As a one-time avid reader of Isaiah Berlin I found nothing to disagree with the passage above written by extremely knowledgeable students of Berlin. I suspect, in fact, that if we looked at Berlin's later writings, he very much embraced this image of his relationship to analytic philosophy. While the passage is not false, I think it is seriously misleading. Berlin was a fierce critic of analytic philosophy.* In fact, he is completely up front about this in what is arguably his most famous bit of writing. I quote from the opening preamble of "Two Concepts of Liberty," (which I was re-reading in light of my exploration of Sophie De Grouchy's and Constant's analysis of the famous distinction):
If men never disagreed about the ends of life, if our ancestors had remained undisturbed in the Garden of Eden, the studies to which the Chichele Chair of Social and Political Theory is dedicated could scarcely have been conceived. For these studies spring from, and thrive on, discord... Where ends are agreed, the only questions left are those of means, and these are not political but technical, that is to say, capable of being settled by experts or machines, like arguments between engineers or doctors. That is why those who put their faith in some immense, world-transforming phenomenon, like the final triumph of reason or the proletarian revolution, must believe that all political and moral problems can thereby be turned into technological ones. That is the meaning of Engels' famous phrase (paraphrasing Saint-Simon) about 'replacing the government of persons by the administration of things', and the Marxist prophecies about the withering away of the State and the beginning of the true history of humanity. This outlook is called Utopian by those for whom speculation about this condition of perfect social harmony is the play of idle fancy. Nevertheless, a visitor from Mars to any British - or American -university today might perhaps be forgiven if he sustained the impression that its members lived in something very like this innocent and idyllic state, for all the serious attention that is paid to fundamental problems of politics by professional philosophers. ...

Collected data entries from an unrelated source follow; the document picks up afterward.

Simulation summary

Crystal; Symmetry; System; Theory; Remark; Defect formation energy [eV]
CaMg4Sn3; P4/mmm; neutral Ca antisite on the Sn site (CaSn) (8-fold site), 32-atom cell, from the pure elements; PET-OMAD-S (machine-learned potential); -; 3.28
Hf3ZrPd2; P4mm; neutral Zr-on-Hf antisite (next to 5 Hf, 4 Pd and 4 Zr), 24-atom cell, from the pure elements; LAK; doubtful: it includes the strain energy of another functional's geometry; 0.10
LaRh2Cu4; I4/mmm; neutral La-site vacancy (VLa), 28-atom cell, from the pure elements; MS1; doubtful: it includes the strain energy of another functional's geometry; 3.55
Ba2Ag3ZnAl4; P-4m2; neutral Zn antisite on the Al site (ZnAl) (site 3 of 3), 30-atom cell, from the pure elements; hybrid DFT (HSE06); doubtful: it includes the strain energy of another functional's geometry; -0.11
W7MoN8; P2; neutral W-site vacancy (VW) (site 4 of 4), 32-atom cell, from the pure elements; DFT (PBEsol); -; -2.17
Cd3Zn2S3Se2; Imm2; neutral Cd vacancy (next to 2 S and 2 Se), 30-atom cell, from the pure elements; hybrid DFT (HSE06); doubtful: it includes the strain energy of another functional's geometry; 3.42
NbW2MoTe8; P3m1; neutral Mo antisite on the W site (MoW) (site 1 of 2), 36-atom cell, from the pure elements; DFT (r2SCAN); doubtful: it includes the strain energy of another functional's geometry; -0.67
tetragonal perovskite BaTiO3; -; neutral O-site vacancy (VO) (next to 2 Ti), 30-atom cell, from the pure elements; DFT (PBEsol); doubtful: the cell, or its vacuum, may be too small for this result; 5.49
Ge2Si; Cm; neutral Ge-site vacancy (VGe) (site 1 of 8), 72-atom cell, Ge-rich; r2SCAN+rVV10; doubtful: a label or description may not fit the structure that was computed; 3.03
Hf4TiS10; P-3m1; neutral Hf-site vacancy (VHf) (site 1 of 2), 45-atom cell, from the pure elements; rVV10; -; 7.13
RuPt2; I4/mmm; neutral H in an interstitial position (H_i), 27-atom cell, Ru-rich; AM05; doubtful: it includes the strain energy of another functional's geometry; 0.56
FrCuCl3; C2/c; neutral Fr-site vacancy (VFr), 30-atom cell, from the pure elements; hybrid DFT (HSE06); doubtful: it includes the strain energy of another functional's geometry; 5.58
HfWSi; Pnma; neutral Si-site vacancy (VSi), 24-atom cell, from the pure elements; DFT (r2SCAN); -; 3.90
Y5Sc3Sb8; R-3m; neutral Y vacancy (site 2 of 3), 32-atom cell, from the pure elements; PET-OMat-S (machine-learned potential); -; 4.18
HfSeTe; C2/m; neutral Te vacancy, 36-atom cell, from the pure elements; PET-OMat-S (machine-learned potential); doubtful: it includes the strain energy of another functional's geometry; 2.02
CaLa2Ag6; P6/mmm; neutral Ag-site vacancy (VAg), 27-atom cell, from the pure elements; PET-MAD-S 1.6 (machine-learned potential); -; 0.90
Hf2Zr2CN3; R-3m; neutral Hf-site vacancy (VHf), 32-atom cell, from the pure elements; DFT (LDA); doubtful: it includes the strain energy of another functional's geometry; 3.70
MgZnGa4O8; R3m; neutral O-site vacancy (VO) (next to 4 Ga), 28-atom cell, from the pure elements; TM; doubtful: it includes the strain energy of another functional's geometry; 5.13
Mg2CdZnTe4; Cm; neutral Cd antisite on the Zn site (CdZn), 32-atom cell, from the pure elements; SevenNet-0 (machine-learned potential); -; 0.01
Ta3WS7Se; Cm; neutral Ta-site vacancy (VTa) (site 3 of 3), 36-atom cell, from the pure elements; SOGGA; doubtful: it includes the strain energy of another functional's geometry; 6.15
Ca2Pd6As3; P31m; neutral As antisite on the Pd site (AsPd) (10-fold site), 33-atom cell, from the pure elements; TM; doubtful: it includes the strain energy of another functional's geometry; 0.26
LiAg2SbS4; I-4; neutral S vacancy, 32-atom cell, from the pure elements; DFT (PBEsol); -; 0.59
Sr2WAgO6; C2/m; neutral H in an interstitial position (H_i), 30-atom cell, from the pure elements; hybrid DFT (HSE06); doubtful: it includes the strain energy of another functional's geometry; -1.62
MgO; Ibam; neutral H interstitial, 48-atom cell, Mg-rich; vdW-DF3-opt2; doubtful: it includes the strain energy of another functional's geometry; 2.22
Cd4SeTe3; Pm; neutral Cd-on-Te antisite (site 4 of 6), 32-atom cell, from the pure elements; DFT (r2SCAN); -; 2.95
Mo4S5Se3; P3m1; neutral Se antisite on the S site (SeS) (site 1 of 5), 36-atom cell, from the pure elements; r2SCAN+D3(BJ); -; 0.43
GeSi7; Pmn21; neutral Ge-site vacancy (VGe), 32-atom cell, Si-rich; DFT (LDA); doubtful: it includes the strain energy of another functional's geometry; 3.13
Nb2CN; P3m1; neutral C-site vacancy (VC) (site 2 of 2), 32-atom cell, from the pure elements; r2SCAN+SOC; -; 1.29
SrMg2Ir4Si4; I-42m; neutral Ir vacancy, 33-atom cell, from the pure elements; rev-vdW-DF2; doubtful: it includes the strain energy of another functional's geometry; 2.26
In2AlP2As; P3m1; neutral In vacancy (site 1 of 4), 48-atom cell, from the pure elements; PET-OMat-S+D3(BJ) (machine-learned potential); -; 2.69
Fr4IrO4; C2/m; neutral Fr-site vacancy (VFr) (4-fold site), 36-atom cell, from the pure elements; mBEEF; "not the ground state; doubtful: it includes the strain energy of another functional's geometry"; 0.87
HfGe3O8; C2/m; neutral O-site vacancy (VO) (site 3 of 3), 36-atom cell, from the pure elements; MACE-MPA-0 (machine-learned potential); -; 4.32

First-principles data

r2SCAN+rVV10 predicts that PaRb8O6 [R-3] has a bare intraband plasma frequency ħω_p of 1.39 eV, a lowest of the three principal unscreened plasma energies of 0.05 eV, a lowest plasmon energy ħω_pl of 0.98 eV, an interband absorption onset energy of 4.67 eV, a width Δ(ħω) of the transparency band above the plasmon of 3.69 eV and a fraction of incident sunlight absorbed by an opaque specimen of 87 %.
r2SCAN+rVV10 gives LaCaN [P4/nmm] a bare intraband plasma frequency ħω_p of 3.06 eV, a lowest of the three principal unscreened plasma energies of 1.42 eV, a lowest plasmon energy ħω_pl of 10.88 eV, a plasmonic figure of merit −ε′/ε″ at 633 nm of 0.35, a fraction of incident sunlight absorbed by an opaque specimen of 56 % and a T_vis of a 10 nm film of 65 %.
DFT (r2SCAN) predicts that Pd3Sb [I4/mmm] has a bare intraband plasma frequency ħω_p of 3.31 eV, a lowest of the three principal unscreened plasma energies of 3.24 eV, a lowest plasmon energy ħω_pl of 13.95 eV, a plasmonic figure of merit −ε′/ε″ at 633 nm of 0.39, a fraction of incident sunlight absorbed by an opaque specimen of 34 % and a T_vis of a 10 nm film of 20 %.
DFT (r2SCAN) predicts that MnWVTi [F-43m] has a bare intraband plasma frequency ħω_p of 4.94 eV, a lowest plasmon energy ħω_pl of 10.68 eV, a fraction of incident sunlight absorbed by an opaque specimen of 40 %, a T_vis of a 10 nm film of 11 % and an average interband contribution to Im(ε) in the 800–2500 nm range of 31.
DFT (r2SCAN) predicts that Ga3Hf5S [P63/mcm] has a bare intraband plasma frequency ħω_p of 2.59 eV, a lowest of the three principal unscreened plasma energies of 2.49 eV, a lowest plasmon energy ħω_pl of 18.14 eV, a fraction of incident sunlight absorbed by an opaque specimen of 48 %, a T_vis of a 10 nm film of 24 % and a width of the hyperbolic region of 0.00 eV.
DFT (r2SCAN) gives GaPd6La2B [Pmmn] a bare intraband plasma frequency ħω_p of 2.82 eV, a lowest of the three principal unscreened plasma energies of 2.69 eV, a lowest plasmon energy ħω_pl of 10.92 eV, a plasmonic figure of merit −ε′/ε″ at 633 nm of 0.02, a fraction of incident sunlight absorbed by an opaque specimen of 45 % and a T_vis of a 10 nm film of 31 %.
DFT (r2SCAN) gives Ga7Cu5Sc [Imm2] a bare intraband plasma frequency ħω_p of 4.96 eV, a lowest of the three principal unscreened plasma energies of 4.74 eV, a lowest plasmon energy ħω_pl of 14.99 eV, a plasmonic figure of merit −ε′/ε″ at 633 nm of 0.15, a fraction of incident sunlight absorbed by an opaque specimen of 33 % and a T_vis of a 10 nm film of 12 %.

Our philosophers seem oddly unaware of these devastating effects of their activities. It may be that, intoxicated by their magnificent achievements in more abstract realms, the best among them look with disdain upon a field in which radical discoveries are less likely to be made, and talent for minute analysis is less likely to be rewarded. Yet, despite every effort to separate them, conducted by a blind scholastic pedantry, politics has remained indissolubly intertwined with every other form of philosophical enquiry. To neglect the field of political thought, because its unstable subjectmatter, with its blurred edges, is not to be caught by the fixed concepts, abstract models and fine instruments suitable to logic or to linguistic analysis - to demand a unity of method in philosophy, and reject whatever the method cannot successfully manage - is merely to allow oneself to remain at the mercy of primitive and uncriticised political beliefs. Berlin, I. (1958) “Two Concepts of Liberty.”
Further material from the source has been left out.